Perhaps Arum was correct. Perhaps no athlete, not even Wilt Chamberlain, could come into boxing on short notice and expect to take down one of the greatest heavyweights ever, maybe even the very best to ever lace up a pair of gloves. Then again, Arum had been down that path before.

Chamberlain, you see, isn’t the only other non-boxer endowed with such incredible physical ability that a lot of people believed he could return to action deep into middle age. Jim Brown, who won eight NFL rushing titles in his nine seasons with the Cleveland Browns, had been retired for 17 years when he appeared on the cover of the Dec. 12, 1983, issue of Sports Illustrated, wearing a Los Angeles Raiders uniform. The headline read “Jim Brown: Are you serious? A comeback at 47? Hey! You’re just what the boring NFL needs!”

Arum, interestingly, had introduced Brown to Ali after Brown’s final NFL season, in 1965. Arum began promoting boxing matches in 1966, at which point Brown asked the new president of Top Rank if he could arrange a title bout between himself and Ali.

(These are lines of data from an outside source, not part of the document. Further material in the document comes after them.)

Simulation summary

At the DFT-r2SCAN level, Ca2Ag4ZnGa3 (P-4m2) shows an interband ε2 (0.5 eV) of 73, an interband ε2 (0.75 eV) of 40, an interband ε2 (1 eV) of 25, an interband ε2 (1.25 eV) of 17, an interband ε2 (1.5 eV) of 19 and an interband ε2 (2 eV) of 7.6.
At the DFT-r2SCAN level, tetragonal ordered Hf₀.₅Ti₁.₅As (I4mm) shows an interband ε2 (3 eV) of 12 and an interband ε2 (5 eV) of 9.7.
At the r²SCAN+rVV10 level, Rb2Sc2Bi2S (I4/mmm) shows an interband ε2 (3 eV) of 7.8 and an interband ε2 (5 eV) of 4.8.
According to DFT-r2SCAN, hexagonal V₃C₂As (P6₃/mmc) has an interband ε2 (0.5 eV) of 92, an interband ε2 (0.75 eV) of 44, an interband ε2 (1 eV) of 43, an interband ε2 (1.25 eV) of 37, an interband ε2 (1.5 eV) of 33 and an interband ε2 (2 eV) of 15.
According to DFT-r2SCAN, orthorhombic Sc₆Pd₅Sn (Cmmm) has an interband ε2 (3 eV) of 6.5 and an interband ε2 (5 eV) of 14.
According to DFT-r2SCAN, cubic Ta₆AlSn (Pm3̄) has an interband ε2 (0.5 eV) of 70, an interband ε2 (0.75 eV) of 45, an interband ε2 (1 eV) of 23, an interband ε2 (1.25 eV) of 25, an interband ε2 (1.5 eV) of 27 and an interband ε2 (2 eV) of 26.
At the r²SCAN+rVV10 level, monoclinic Ti₂IrTe₆ (C2/m) shows an interband ε2 (0.5 eV) of 6.1, an interband ε2 (0.75 eV) of 8.8, an interband ε2 (1 eV) of 16, an interband ε2 (1.25 eV) of 14, an interband ε2 (1.5 eV) of 12 and an interband ε2 (2 eV) of 13.
At the DFT-r2SCAN level, Hf3TiC2Sb2 (P3m1) shows an interband ε2 (3 eV) of 11 and an interband ε2 (5 eV) of 12.
According to DFT-r2SCAN, ZnIn2Ga8 (P4/mmm) has an interband ε2 (0.5 eV) of 205, an interband ε2 (0.75 eV) of 163, an interband ε2 (1 eV) of 85, an interband ε2 (1.25 eV) of 57, an interband ε2 (1.5 eV) of 40 and an interband ε2 (2 eV) of 21.
According to DFT-r2SCAN, orthorhombic YSc₂Rh (Immm) has an interband ε2 (3 eV) of 9.5 and an interband ε2 (5 eV) of 7.9.
According to DFT-r2SCAN, cubic MgPdAgIn (F4̄3m) has an interband ε2 (3 eV) of 13 and an interband ε2 (5 eV) of 3.6.
According to DFT-r2SCAN, tetragonal Ba₂PdGa₄Ge₃ (P4̄m2) has an interband ε2 (0.5 eV) of 85, an interband ε2 (0.75 eV) of 40, an interband ε2 (1 eV) of 37, an interband ε2 (1.25 eV) of 32, an interband ε2 (1.5 eV) of 20 and an interband ε2 (2 eV) of 21.
At the DFT-r2SCAN level, AuCu3-type GdSn₃ shows an interband ε2 (0.5 eV) of 106, an interband ε2 (0.75 eV) of 45, an interband ε2 (1 eV) of 44, an interband ε2 (1.25 eV) of 42, an interband ε2 (1.5 eV) of 34 and an interband ε2 (2 eV) of 23.
At the DFT-r2SCAN level, monoclinic Ca₂IrSi₂ (C2/m) shows an interband ε2 (3 eV) of 12 and an interband ε2 (5 eV) of 6.8.
At the DFT-r2SCAN level, tetragonal TiNi₆Cu (P4/mmm) shows an interband ε2 (0.5 eV) of 63, an interband ε2 (0.75 eV) of 64, an interband ε2 (1 eV) of 52, an interband ε2 (1.25 eV) of 43, an interband ε2 (1.5 eV) of 42 and an interband ε2 (2 eV) of 36.
According to DFT-r2SCAN, orthorhombic LaZn₃ (Cmcm) has an interband ε2 (3 eV) of 9.9 and an interband ε2 (5 eV) of 6.0.
According to DFT-r2SCAN, orthorhombic YRhGa (Pnma) has an interband ε2 (3 eV) of 12 and an interband ε2 (5 eV) of 7.0.
According to DFT-r2SCAN, TmPd2Sn (Fm-3m) has an interband ε2 (3 eV) of 5.6 and an interband ε2 (5 eV) of 9.4.
According to DFT-r2SCAN, orthorhombic ordered Mg₀.₂₅Zn₀.₇₅Ag (Pmm2) has an interband ε2 (3 eV) of 9.8 and an interband ε2 (5 eV) of 2.9.
At the DFT-r2SCAN level, tetragonal Ir₂TiAl (I4/mmm) shows an interband ε2 (3 eV) of 27 and an interband ε2 (5 eV) of 12.
At the DFT-r2SCAN level, orthorhombic Ca₂YCu₄Ge₄ (Immm) shows an interband ε2 (3 eV) of 13 and an interband ε2 (5 eV) of 7.6.
According to DFT-r2SCAN, tetragonal Sr₅Pd₂Au (I4/mcm) has an interband ε2 (0.5 eV) of 51, an interband ε2 (0.75 eV) of 31, an interband ε2 (1 eV) of 25, an interband ε2 (1.25 eV) of 19, an interband ε2 (1.5 eV) of 17 and an interband ε2 (2 eV) of 12.
At the DFT-r2SCAN level, RhCuZn3 (Cmcm) shows an interband ε2 (3 eV) of 11 and an interband ε2 (5 eV) of 7.6.
At the DFT-r2SCAN level, Ba2CaPtO6 (Fm-3m) shows an interband ε2 (0.5 eV) of 3.1, an interband ε2 (0.75 eV) of 1.3, an interband ε2 (1 eV) of 2.7, an interband ε2 (1.25 eV) of 2.9, an interband ε2 (1.5 eV) of 8.9 and an interband ε2 (2 eV) of 2.1.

Calculated properties

PtFe8Ti3 in P3m1, neutral Fe vacancy (site 2 of 4), 36-atom supercell, elemental reference states / SOGGA (remark: doubtful: it includes the strain energy of another functional's geometry) / defect formation energy: 1.91 eV
PdTi6Sb in Pm-3, Ti-site Mg, 4.17% Mg doping / r2SCAN+SOC / density of states within about 0.4 eV of the Fermi energy: 1.069 states/eV per atom
SnZn8Cu4 in C2/m / DFT (r2SCAN) / density of states within about 0.4 eV of the Fermi energy: 0.285 states/eV per atom
InNa3Cl6 in R3, Na-site Pb (site 3 of 3), 1-in-9 replacement / hybrid DFT (HSE06) / substitution energy E_sub: 2.89 eV
half-Heusler PdZrGe in F-43m, Zr-site Hf, 1-in-8 replacement / hybrid DFT (HSE06) (remark: doubtful: it includes the strain energy of another functional's geometry) / substitution energy E_sub: 0.22 eV
lithium manganese(III) oxide in Fddd, Li-site Mg, 1-in-8 replacement / hybrid DFT (HSE06) / lattice parameter a: 8.096 Å / lattice constant b: 8.048 Å / unit-cell parameter c: 9.176 Å / doped-site bond distance d_avg, averaged over the 6 nearest neighbours: 2.090 Å / lattice volume change on a per-atom basis: 1.500 %
MgGa5 in C2/m / BEEF-vdW (remark: doubtful: it includes the strain energy of another functional's geometry) / ΔHf: -0.03 eV/atom
Mg14MnBi in P-6m2, neutral Mn-on-Mg antisite (next to 1 Bi, 10 Mg and 1 Mn), 32-atom cell / hybrid DFT (HSE06) / density of states within about 0.4 eV of the Fermi energy: 0.392 states/eV per atom / spin polarization P close to the Fermi level: -9.59 % / net spin magnetisation per cell: 12.36 μB / maximum spin magnetic moment on a single atom: 4.605 μB
TiCr2Ag2Se6 in P-31m / PBEsol+DMFT / calculated bandgap: 0.55 eV
ZrHf2S3Se3 in P31m / r2SCAN+D3(BJ) / direction-averaged hole mass mh (harmonic mean): 0.331 m_e
V2CGe in R3m / vdW-DF2 / density of states within about 0.4 eV of the Fermi energy: 0.684 states/eV per atom
InCuMgTe3 in Cm / DFT (PBEsol) / θD from the mean sound velocity: 189.2 K / direction-averaged hole mass mh (harmonic mean): 0.203 m_e
(100)-oriented NbCs2SeCl5 surface in I4mm, t_film = 7.3 Å / DFT-LDA / calculated minimum direct band gap: 1.838 eV
ordered AlTa0.5Nb0.5O4 in Cm, neutral He in an interstitial position, cell size N_atoms = 36 / DFT (r2SCAN) / calculated widest band gap in the vicinity of the Fermi level: 4.143 eV / calculated energy gap between occupied and unoccupied states: 4.143 eV
Cs2NiCl5 in I4mm / SevenNet-l3i5+D3(BJ) (machine-learned potential) / compression modulus: 12 GPa
ordered FeGa0.25Al0.75 in Pmmm, Fe-site Zn (next to 6 Al and 2 Ga), 25% Zn doping / DFT (PBEsol) / lattice parameter a: 2.942 Å / lattice constant b: 4.051 Å / unit-cell parameter c: 8.118 Å / doped-site bond distance d_avg, averaged over the 8 nearest neighbours: 2.564 Å / lattice volume change on a per-atom basis: 4.866 %
L10 PtNi, Pt-site Cd, 25% Cd doping / MS-B86bl (remark: doubtful) / density of states within about 0.4 eV of the Fermi energy: 0.863 states/eV per atom / spin polarization P close to the Fermi level: -28.55 % / net spin magnetisation per cell: 3.201 μB / maximum spin magnetic moment on a single atom: 0.692 μB
As2Se3, Br substituting for Se (3-fold site) in a sheet, 1 in 27 / r2SCAN+D3(BJ)-ATM (remark: doubtful) / work function Φ: 4.38 eV
(11-20)-oriented Ru2Mo4NbTi surface in R-3m, t_film = 8.8 Å / DFT (r2SCAN) / calculated bandgap: 0.00 eV
Sc3InGaN5 in R3m, Sn substituting for In, 1 in 4 / r2SCAN+D3(BJ)-ATM+SOC (remark: doubtful: it includes the strain energy of another functional's geometry) / substitution energy E_sub: 0.57 eV
(0001)-oriented MnBa3N3 surface in P6_3/m, t_film = 10.9 Å / optPBE-vdW / density of states within about 0.2 eV of the Fermi energy: 0.474 states/eV per atom / spin polarization P close to the Fermi level: 77.56 % / maximum spin magnetic moment on a single atom: 1.126 μB
(11-20)-oriented Cu4Ag2Pt surface in R3m, t_film = 4.1 Å / HISS / calculated bandgap: 0.00 eV
(11-20)-oriented PtBa surface in P6_3/mmc, t_film = 7.5 Å / hybrid DFT (HSE06) (remark: doubtful) / work function Φ: 2.20 eV
Ru2YGe2 in I4/mmm, Ge-site Si, 1-in-10 replacement / PET-OMAD-S (machine-learned potential) / substitution energy E_sub: -0.68 eV
(11-20)-oriented MoCrCN surface in P3m1, t_film = 7.0 Å / r2SCAN+rVV10 (remark: doubtful: it includes the strain energy of another functional's geometry) / surface energy: 2.99 J/m^2
In2CoSc3 in P4/mmm / PBEsol+DMFT / maximum dynamically screened moment of a d shell in the paramagnetic state: 0.605 μB / max. d-shell μ_inst: 1.511 μB / mass enhancement m*/m: 1.405
ZnPd2V in P4/mmm / DFT (r2SCAN) / lattice parameter a: 2.745 Å / unit-cell parameter c: 7.379 Å
(10-10)-oriented Zn6AuPd2 surface in P-62m, t_film = 12.7 Å / TM / density of states within about 0.2 eV of the Fermi energy: 0.336 states/eV per atom
(11-20)-oriented SnPb4SeTe4 surface in R-3m, t_film = 9.0 Å / SOGGA / ionization potential (IP): 4.59 eV
BaAlSnH, (11-20) film, about 11 Å thick (on the ordered crystal's own axes) / HISS / ionization potential (IP): 4.08 eV
(001)-oriented TiV2O5 surface in Cmcm, t_film = 9.7 Å / DFT (PBEsol) (remark: doubtful: the result may have an error that comes from the set-up or the analysis) / maximum spin magnetic moment on a single atom: 1.424 μB
Y8Si3PTe4 in R-3m, Hf substituting for Y (next to 3 Si and 3 Te), 1 in 16 / DFT (r2SCAN) / density of states within about 0.4 eV of the Fermi energy: 0.241 states/eV per atom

Ali met with Brown at Hyde Park in London, where the champ asked the 6-2, 230-pound football legend to try to hit him, as hard as he could. A perplexed Brown then fired a succession of roundhouse shots for about 30 seconds, all of which Ali easy evaded, while occasionally landing stinging, open-palm slaps.

“Ali kept slapping him in the face, not hard, but hard enough and often enough to make the point that as great an athlete as Jim was, he’d have no change in the ring against Ali,” Arum is quoted as saying in Hauser’s book.

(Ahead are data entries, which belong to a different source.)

DFT results

With r²SCAN, we obtain for a complex of Be on the Al site and an interstitial H atom in AlAs (remark: Be_Al–H_i(-2) is lower with its parts further apart) a binding energy Eb (energy released on pairing) for Be_{Al}′ + H_{i}′ ⇌ (Be_{Al}-H_{i})′′ of -0.38 eV.
With HSE, we obtain for Sc on Si's site next to interstitial C in 4H-SiC [P63mc] a binding energy Eb (energy released on pairing) for EF at midgap of 1.10 eV, a binding energy Eb (energy released on pairing) for EF at the CBM of 0.11 eV and a binding energy Eb (energy released on pairing) for neutral defects of 2.19 eV.
Calculations on a complex of Ge on the Al site and O on the N site in AlN with HSE yield a binding energy Eb (energy released on pairing) for Ge_{Al}^{•} + O_{N}^{•} ⇌ (Ge_{Al}-O_{N})^{••} of -1.12 eV, a binding energy Eb (energy released on pairing) for Ge_{Al}′ + O_{N}^{•} ⇌ (Ge_{Al}-O_{N})^{×} of 2.29 eV and a binding energy Eb (energy released on pairing) for Ge_{Al}′ + O_{N}′ ⇌ (Ge_{Al}-O_{N})′′ of 1.85 eV.
Calculations on an oxygen–zirconium divacancy in ordered Hf0.5Zr0.5O2 [Pc] (ordered alloy phase) with PBE0 (remark: v_O–v_Zr(-6) may not be converged; v_Zr can rearrange into a lower defect) yield a binding energy Eb (energy released on pairing) for V_{O}′′ + V_{Zr}′′′′ ⇌ (V_{O}-V_{Zr})′′′′′′ of -0.49 eV.
Calculations on a complex of a missing Hf atom and an interstitial Li atom in monoclinic HfO2 [P21/c] with HSE (remark: the atom fills the vacancy; v_Hf(-4) may not be converged) yield a binding energy Eb (energy released on pairing) for V_{Hf}′′′′ + Li_{i}^{•} ⇌ (V_{Hf}-Li_{i})′′′ of 3.91 eV.
Calculations on a complex of Na on the Cu site and a missing Cu atom in cuprite (Cu2O) with r²SCAN yield a binding energy Eb (energy released on pairing) for Na_{Cu}^{×} + V_{Cu}′ ⇌ (Na_{Cu}-V_{Cu})′ of 0.91 eV.
Calculations on a complex of Hf on the Zr site and a missing Zr atom in baddeleyite (ZrO2) with HSE (remark: Hf_Zr–v_Zr can rearrange into a lower defect; v_Zr can rearrange into a lower defect) yield a binding energy Eb (energy released on pairing) for EF at midgap of 0.08 eV and a binding energy Eb (energy released on pairing) for EF at the CBM of 0.08 eV.
Calculations on a complex of C on the O site and Zr on the Ga site in β-Ga2O3 with r²SCAN (remark: C_O–Zr_Ga(+5) has rearranged away from the named sites; C_O–Zr_Ga(+5) may not be converged) yield a binding energy Eb (energy released on pairing) for C_{O}^{••••} + Zr_{Ga}^{•} ⇌ (C_{O}-Zr_{Ga})^{•••••} of -1.60 eV.
With HSE, we obtain for a complex of N on the O site and a missing O atom in θ-Al2O3 [C2/m] a binding energy Eb (energy released on pairing) for EF at the VBM of -1.89 eV, a binding energy Eb (energy released on pairing) for EF at midgap of 1.56 eV, a binding energy Eb (energy released on pairing) for EF at the CBM of 0.18 eV and a binding energy Eb (energy released on pairing) for neutral defects of 1.41 eV.
Calculations on C on Si's site next to P on Si's site in β-Si3N4 [P63/m] with HSE yield a binding energy Eb (energy released on pairing) for C_{Si}^{×} + P_{Si}^{•} ⇌ (C_{Si}-P_{Si})^{•} of 0.35 eV, a binding energy Eb (energy released on pairing) for C_{Si}′ + P_{Si}^{•} ⇌ (C_{Si}-P_{Si})^{×} of 1.60 eV, a binding energy Eb (energy released on pairing) for C_{Si}^{×} + P_{Si}′ ⇌ (C_{Si}-P_{Si})′ of 1.50 eV and a binding energy Eb (energy released on pairing) for C_{Si}′′ + P_{Si}′ ⇌ (C_{Si}-P_{Si})′′′ of 0.86 eV.
With HSE, we obtain for a complex of Mo on the In site and an interstitial F atom in bixbyite In2O3 (remark: Mo_In–F_i(+2) is lower with its parts further apart; F_i can rearrange into a lower defect) a binding energy Eb (energy released on pairing) for EF at midgap of 1.18 eV.
Calculations on a germanium–oxygen divacancy in rutile GeO2 with PBE0 (remark: v_Ge–v_O can rearrange into a lower defect; v_Ge(-4) may not be converged; v_Ge can rearrange into a lower defect) yield a binding energy Eb (energy released on pairing) for V_{Ge}′′′′ + V_{O}^{••} ⇌ (V_{Ge}-V_{O})′′ of 4.53 eV.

Bottom line: Boxing is not like any other sport. Just as there are great boxers who would be utter failures at football, basketball and baseball, so, too are there great athletes in those sports who would fare better trying to pole-vault across the Grand Canyon than stepping inside the ropes against an elite fighter.

ESPN released its totally arbitrary list of the Top 100 athletes of the 20th century in 1999. Ali got the No. 3 slot, behind only Jordan and Babe Ruth, with some of other boxers listed being Sugar Ray Robinson (No. 24) and Jack Dempsey (52). Chamberlain came in at No. 13, which Hill said is ridiculously low whatever the rating criteria.

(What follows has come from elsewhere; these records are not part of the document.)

Computed values

crystal & system & functional & remark & result \\
\hline
gaseous Y(MeCp)3 & name: tris(methylcyclopentadienyl)yttrium & ωB97X-D3(BJ) & - & ZPE correction 9.182 eV \\
gaseous SiMeI3⁻ & doublet, anion of: triiodo(methyl)silane & ωB97X-D3(BJ) & - & ZPE correction 1.076 eV; lowest harmonic frequency 27 cm^-1; maximum harmonic vibrational wavenumber 3162 cm^-1 \\
gaseous Ru(allyl)(cod)⁺ & singlet, cation of: (allyl)(1,5-cyclooctadiene)ruthenium & ωB97X-D3(BJ) & - & ZPE correction 7.011 eV \\
gaseous Co(MeCp)⁻ & quartet, anion of: (methylcyclopentadienyl)cobalt & ωB97X-D3(BJ) & - & ZPE correction 2.985 eV \\
gaseous P(SH) & name: (sulfanyl)phosphorus & ωB97X-D3(BJ) & a ground state's spin is unsure & ZPE correction 0.248 eV \\
gaseous AlH3(OMe2)⁺ & doublet, cation of: (dimethyl ether)trihydridoaluminium & ωB97X-D3(BJ) & - & ZPE correction 2.750 eV \\
gaseous [(CuI)2]⁻ & doublet, rearranged, anion of: copper monoiodide dimer & ωB97X-D3(BJ) & - & ZPE correction 0.048 eV \\
gaseous TiF3(NH2)⁻ & doublet, anion of: amidotrifluorotitanium & ωB97X-D3(BJ) & - & ZPE correction 0.792 eV; lowest harmonic frequency 34 cm^-1; maximum harmonic vibrational wavenumber 3626 cm^-1 \\
gaseous Ru(MeCp) & name: (methylcyclopentadienyl)ruthenium & ωB97X-D3(BJ) & - & ZPE correction 3.015 eV \\
gaseous TaF4(NHMe) & name: tetrafluoro(methylamido)tantalum & ωB97X-D3(BJ) & - & ZPE correction 1.734 eV \\
gaseous SiFCl2I⁺ & doublet, cation of: dichlorofluoroiodosilane & ωB97X-D3(BJ) & - & ZPE correction 0.211 eV; lowest harmonic frequency 64 cm^-1; maximum harmonic vibrational wavenumber 1003 cm^-1 \\
gaseous Nb(NMe2)2⁻ & triplet, anion of: bis(dimethylamido)niobium & ωB97X-D3(BJ) & - & ZPE correction 4.391 eV \\
gaseous BH(NH2) & name: amidohydridoboron & ωB97X-D3(BJ) & - & ZPE correction 0.998 eV; lowest harmonic frequency 609 cm^-1; maximum harmonic vibrational wavenumber 3676 cm^-1 \\
gaseous WF6(PMe3) & name: hexafluoro(trimethylphosphine)tungsten & ωB97X-D3(BJ) & - & ZPE correction 3.572 eV \\
gaseous BCl(OtBu)⁺ & singlet, cation of: (tert-butoxo)chloroboron & ωB97X-D3(BJ) & - & ZPE correction 3.566 eV \\
gaseous TaF4(NHMe)⁺ & doublet, cation of: tetrafluoro(methylamido)tantalum & ωB97X-D3(BJ) & - & ZPE correction 1.685 eV \\
gaseous CF2I & name: difluoroiodomethyl radical & ωB97X-D3(BJ) & - & ZPE correction 0.257 eV \\
gaseous ZnMeI⁺ & doublet, cation of: iodo(methyl)zinc & ωB97X-D3(BJ) & - & ZPE correction 0.990 eV; lowest harmonic frequency 76 cm^-1; maximum harmonic vibrational wavenumber 3192 cm^-1 \\
gaseous ScI⁺ & doublet, cation of: scandium monoiodide & ωB97X-D3(BJ) & - & ZPE correction 0.021 eV; ω_harm 333 cm^-1 \\
gaseous RhCl(CO) & name: carbonylchlororhodium & ωB97X-D3(BJ) & a ground state's spin is unsure & ZPE correction 0.243 eV; lowest harmonic frequency 63 cm^-1; maximum harmonic vibrational wavenumber 2191 cm^-1 \\
gaseous GeCl2(CO)⁺ & doublet, cation of: carbonyldichlorogermanium & ωB97X-D3(BJ) & - & ZPE correction 0.272 eV; lowest harmonic frequency 70 cm^-1; maximum harmonic vibrational wavenumber 2360 cm^-1 \\
gaseous Ga(O)Me & name: methyloxogallium & ωB97X-D3(BJ) & - & ZPE correction 1.059 eV; lowest harmonic frequency 169 cm^-1; maximum harmonic vibrational wavenumber 3173 cm^-1 \\
gaseous CH3CHF2⁺ & doublet, cation of: 1,1-difluoroethane & ωB97X-D3(BJ) & - & ZPE correction 1.555 eV; lowest harmonic frequency 185 cm^-1; maximum harmonic vibrational wavenumber 3253 cm^-1 \\
gaseous RuOBr3⁻ & singlet, anion of: tribromooxoruthenium & ωB97X-D3(BJ) & - & ZPE correction 0.154 eV; lowest harmonic frequency 58 cm^-1; maximum harmonic vibrational wavenumber 1021 cm^-1 \\
gaseous GeCl(OH)2⁺ & singlet, cation of: chlorodihydroxogermanium & ωB97X-D3(BJ) & - & ZPE correction 0.811 eV; lowest harmonic frequency 175 cm^-1; maximum harmonic vibrational wavenumber 3802 cm^-1 \\
gaseous BF3⁻ & doublet, anion of: boron trifluoride & ωB97X-D3(BJ) & the ion is at best metastable & ZPE correction 0.266 eV \\
gaseous InCl(OH)2 & name: chlorodihydroxoindium & ωB97X-D3(BJ) & - & ZPE correction 0.751 eV; lowest harmonic frequency 100 cm^-1; maximum harmonic vibrational wavenumber 3892 cm^-1 \\
gaseous MoO2(OEt)⁻ & singlet, anion of: ethoxodioxomolybdenum & ωB97X-D3(BJ) & - & ZPE correction 2.058 eV \\
gaseous Y(OMe)⁺ & doublet, cation of: methoxoyttrium & ωB97X-D3(BJ) & - & ZPE correction 1.136 eV; lowest harmonic frequency 165 cm^-1; maximum harmonic vibrational wavenumber 3174 cm^-1 \\
gaseous Mg(vinyl)Cl⁺ & doublet, cation of: chloro(vinyl)magnesium & ωB97X-D3(BJ) & - & ZPE correction 1.093 eV; lowest harmonic frequency 46 cm^-1; maximum harmonic vibrational wavenumber 3173 cm^-1 \\
gaseous Ge(SiH3)4⁺ & doublet, cation of: tetrakis(silyl)germane & ωB97X-D3(BJ) & - & ZPE correction 2.762 eV \\
gaseous GeF2(NH2)2⁺ & doublet, cation of: diaminodifluorogermane & ωB97X-D3(BJ) & - & ZPE correction 1.506 eV \\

Comparing apples to oranges is always an iffy proposition. As superb as Ruth was as a baseball player, can anyone imagine him challenging his contemporary, Dempsey, for the heavyweight championship of the world? It would be as absurd as Dempsey picking up a bat and competing against Ruth in home-run derby.

All that being said, the feeling lingers that Wilt Chamberlain is the one non-boxer who might have held a winning lottery ticket against Ali, or against quite a few pretty good heavyweights, if he could have just landed the right punch at the right time. Yeah, the Big Dipper was that exceptional.

If the fight had come off, we’d probably still be talking about it today. As matter of fact, that’s just what I’m doing now.